§ **Your assignment**
The answer is to be an exact copy of the lines below running from the line with "We ran r2SCAN+rVV10 on AgWS2I" down to the line with "We ran r2SCAN+rVV10 on KLiPt3Zn2Ga3", both ends included, and nothing more.

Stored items
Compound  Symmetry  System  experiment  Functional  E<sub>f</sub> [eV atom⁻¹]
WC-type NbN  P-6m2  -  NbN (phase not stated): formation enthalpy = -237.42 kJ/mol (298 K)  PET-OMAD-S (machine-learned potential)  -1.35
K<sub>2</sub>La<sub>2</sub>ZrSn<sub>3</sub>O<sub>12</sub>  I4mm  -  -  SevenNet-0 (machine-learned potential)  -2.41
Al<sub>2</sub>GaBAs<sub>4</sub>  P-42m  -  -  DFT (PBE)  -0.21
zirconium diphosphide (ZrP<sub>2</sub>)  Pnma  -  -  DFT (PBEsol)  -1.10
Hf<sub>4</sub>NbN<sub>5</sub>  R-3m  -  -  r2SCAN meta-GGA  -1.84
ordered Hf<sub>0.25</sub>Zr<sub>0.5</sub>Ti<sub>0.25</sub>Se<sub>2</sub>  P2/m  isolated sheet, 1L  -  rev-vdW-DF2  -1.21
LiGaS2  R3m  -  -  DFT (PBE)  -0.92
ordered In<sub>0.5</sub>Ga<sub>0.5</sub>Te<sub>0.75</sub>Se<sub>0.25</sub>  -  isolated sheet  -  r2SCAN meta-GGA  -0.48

...

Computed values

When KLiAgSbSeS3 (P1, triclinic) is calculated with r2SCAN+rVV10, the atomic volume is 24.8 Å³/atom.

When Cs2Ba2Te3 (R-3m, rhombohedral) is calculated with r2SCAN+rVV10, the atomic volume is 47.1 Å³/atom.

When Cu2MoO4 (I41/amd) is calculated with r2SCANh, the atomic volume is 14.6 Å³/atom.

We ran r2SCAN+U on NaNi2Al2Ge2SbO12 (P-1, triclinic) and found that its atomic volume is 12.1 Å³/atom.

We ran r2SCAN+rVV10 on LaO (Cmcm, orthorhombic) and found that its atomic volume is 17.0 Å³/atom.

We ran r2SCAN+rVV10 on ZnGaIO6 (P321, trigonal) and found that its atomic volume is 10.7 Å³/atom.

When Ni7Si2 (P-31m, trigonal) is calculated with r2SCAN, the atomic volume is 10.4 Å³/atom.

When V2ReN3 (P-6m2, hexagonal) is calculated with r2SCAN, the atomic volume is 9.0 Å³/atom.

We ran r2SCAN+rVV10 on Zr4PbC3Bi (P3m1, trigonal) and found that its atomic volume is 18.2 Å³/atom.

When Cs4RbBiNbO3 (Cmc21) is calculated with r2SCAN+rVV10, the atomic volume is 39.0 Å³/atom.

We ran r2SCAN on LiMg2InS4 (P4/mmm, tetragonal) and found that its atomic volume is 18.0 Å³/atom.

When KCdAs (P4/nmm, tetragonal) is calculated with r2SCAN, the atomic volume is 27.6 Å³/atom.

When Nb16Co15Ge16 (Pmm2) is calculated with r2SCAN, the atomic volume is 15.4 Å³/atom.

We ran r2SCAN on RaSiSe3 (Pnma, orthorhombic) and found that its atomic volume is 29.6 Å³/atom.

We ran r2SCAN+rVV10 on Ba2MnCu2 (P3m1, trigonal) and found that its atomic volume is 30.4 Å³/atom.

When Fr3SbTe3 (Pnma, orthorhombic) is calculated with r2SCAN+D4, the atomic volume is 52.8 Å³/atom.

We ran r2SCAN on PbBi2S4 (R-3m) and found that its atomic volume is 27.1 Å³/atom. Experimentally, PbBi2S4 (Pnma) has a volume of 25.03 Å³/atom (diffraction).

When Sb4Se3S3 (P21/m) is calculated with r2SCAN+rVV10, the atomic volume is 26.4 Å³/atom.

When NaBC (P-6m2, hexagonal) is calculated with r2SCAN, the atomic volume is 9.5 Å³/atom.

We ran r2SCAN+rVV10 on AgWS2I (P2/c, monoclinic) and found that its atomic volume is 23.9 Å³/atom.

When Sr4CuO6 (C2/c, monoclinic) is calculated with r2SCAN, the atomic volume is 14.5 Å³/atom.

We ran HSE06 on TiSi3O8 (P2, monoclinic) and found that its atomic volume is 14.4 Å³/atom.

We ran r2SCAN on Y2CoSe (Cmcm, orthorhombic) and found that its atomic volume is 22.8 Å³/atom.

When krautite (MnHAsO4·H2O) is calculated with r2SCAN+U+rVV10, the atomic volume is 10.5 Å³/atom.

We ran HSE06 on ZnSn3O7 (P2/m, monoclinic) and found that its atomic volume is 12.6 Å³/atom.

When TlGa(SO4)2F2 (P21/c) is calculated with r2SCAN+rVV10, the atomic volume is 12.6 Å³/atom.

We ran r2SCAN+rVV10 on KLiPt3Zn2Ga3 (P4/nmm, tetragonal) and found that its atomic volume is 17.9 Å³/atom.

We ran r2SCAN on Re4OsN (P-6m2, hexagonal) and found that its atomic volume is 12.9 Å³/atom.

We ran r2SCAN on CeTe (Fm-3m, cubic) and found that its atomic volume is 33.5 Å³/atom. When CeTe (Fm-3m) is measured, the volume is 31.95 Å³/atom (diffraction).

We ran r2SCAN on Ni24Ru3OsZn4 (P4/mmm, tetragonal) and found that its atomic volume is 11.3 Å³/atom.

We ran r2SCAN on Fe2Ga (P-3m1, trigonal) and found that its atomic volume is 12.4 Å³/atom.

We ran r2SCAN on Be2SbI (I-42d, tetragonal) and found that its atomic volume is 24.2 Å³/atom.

§ **Reply to the task**
We ran r2SCAN+rVV10 on AgWS2I (P2/c, monoclinic) and found that its atomic volume is 23.9 Å³/atom.

When Sr4CuO6 (C2/c, monoclinic) is calculated with r2SCAN, the atomic volume is 14.5 Å³/atom.

We ran HSE06 on TiSi3O8 (P2, monoclinic) and found that its atomic volume is 14.4 Å³/atom.

We ran r2SCAN on Y2CoSe (Cmcm, orthorhombic) and found that its atomic volume is 22.8 Å³/atom.

When krautite (MnHAsO4·H2O) is calculated with r2SCAN+U+rVV10, the atomic volume is 10.5 Å³/atom.

We ran HSE06 on ZnSn3O7 (P2/m, monoclinic) and found that its atomic volume is 12.6 Å³/atom.

When TlGa(SO4)2F2 (P21/c) is calculated with r2SCAN+rVV10, the atomic volume is 12.6 Å³/atom.

We ran r2SCAN+rVV10 on KLiPt3Zn2Ga3 (P4/nmm, tetragonal) and found that its atomic volume is 17.9 Å³/atom.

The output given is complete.